Environmental flow protection in Québec


A series of very interesting articles (here, here and here - in French) from Louis-Gilles Francoeur in Le Devoir discuss the environmental impacts of current record low flows in Québec rivers, and in particular, outline the importance of environmental flow protection in dam operations.

A doctrinal article on «The Emergence of Environmental Flow Protection in Québec Law» to be published in Les Cahiers de Droit's upcoming special issue on water law details the legal aspects of environmental flow protection in Québec.

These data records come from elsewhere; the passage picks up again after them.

Simulation summary

GdGa [Cmcm, #63]; r2SCAN; interband imaginary permittivity ε″ at 0.5 eV: 21; interband imaginary permittivity ε″ at 0.75 eV: 18; interband imaginary permittivity ε″ at 1 eV: 17; interband imaginary permittivity ε″ at 1.25 eV: 17; interband imaginary permittivity ε″ at 1.5 eV: 18; interband imaginary permittivity ε″ at 2 eV: 13
Zr3Ir2 [P-3m1, #164]; r2SCAN; mean ε2 over 800–2500 nm (interband only, no Drude term): 26
PuFeAl [C2/m, #12]; r2SCAN; g(EF): 0.71 per eV per atom
AgBi2PtO6 [R3, #146]; r2SCAN; interband imaginary permittivity ε″ at 0.5 eV: 3.1; interband imaginary permittivity ε″ at 0.75 eV: 6.3; interband imaginary permittivity ε″ at 1 eV: 5.8; interband imaginary permittivity ε″ at 1.25 eV: 3.2; interband imaginary permittivity ε″ at 1.5 eV: 1.6; interband imaginary permittivity ε″ at 2 eV: 3.9
Tl3Bi2SbSe6 [C2/m, #12]; r2SCAN+rVV10; me* (2° from c*): 0.10 mₑ; electron effective mass perpendicular to that direction: 0.15 mₑ
Ca2Pt2Cu [Immm, #71]; r2SCAN; unscreened plasma frequency: 4.51 eV; vF,rms: 6.86 ×10⁵ m/s; product of resistivity and mean free path: 17.5 ×10⁻¹⁶ Ω m²; minimum plasma energy ħω_p: 3.72 eV; plasma frequency along the direction where it is highest: 5.39 eV; product of resistivity and electron mean free path along the most favourable axis: 13.7 ×10⁻¹⁶ Ω m²
BaScIO6 [P312]; r2SCAN; E above hull: 0.0 meV per atom; cohesive energy (E_coh): 4.80 eV atom⁻¹; volumetric mass density: 4.73 g/cm^3; heat of formation with spin-orbit effects included: -2.078 eV atom⁻¹
Ca2AgAl [P21/m, #11]; r2SCAN; stiffness coefficient c11: 57.1 GPa; stiffness coefficient c12: 31.2 GPa; stiffness coefficient c13: 24.8 GPa; stiffness coefficient c22: 51.8 GPa; stiffness coefficient c23: 30.3 GPa; stiffness coefficient c33: 48.1 GPa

In line with Francoeur's reasoning, this article also concludes that Québec water law must address the impacts of dam operations on environmental flows and provide adequate normative guidelines to protect freshwater ecosystems from degradations resulting from unsustainable alterations to surface hydrologic regimes. In particular, the article establishes that the Politique des débits écologiques réservés that aims at protecting aspects of environmental flows in Québec rivers downstream of dams could be improved:

1 - The Politique does not apply to water uses anterior to 1999 and cannot serve to restore aquatic ecosystem quality compromised by an anterior use other than on a voluntary basis;

2 - The Politique's implementation is discretionary, and alterations considered unacceptable under the Politique such as complete river-flow cut-offs are authorised in practice. The economic and technical feasibility exclusion ensures that any type of environmental flow alteration can be authorised, thus significantly reducing the Politique’s effectiveness as a normative instrument;

3 - The Politique focuses exclusively on the provision of water for fish and neglects the effects of flow alteration on other components of the biotic assemblages integral to aquatic ecosystem quality;

4 - Reliance on the principle of compensation for lost habitats in the Politique can lead to the acceptance of important shifts in ecosystem species composition. For example, loss of habitats suitable to species adapted to high flow velocity can be considered acceptable under the Politique because balanced by gains in habitats for species adapted to standing water. However, repetition of such a compensation project after project may homogenise fish biodiversity;

5 - The discrete implementation of the Politique through ad hoc authorisations under various regimes may hinder the capacity to address cumulative impacts on environmental flows and ecosystems. This risk is particularly significant when rivers earmarked for out-of-site habitat compensation are not identified during the authorisation process for specific projects.

As a result, the Government's undertaking in the Québec Water Policy (undertaking 22) to improve environmental flow protection remains essential and must be carried out.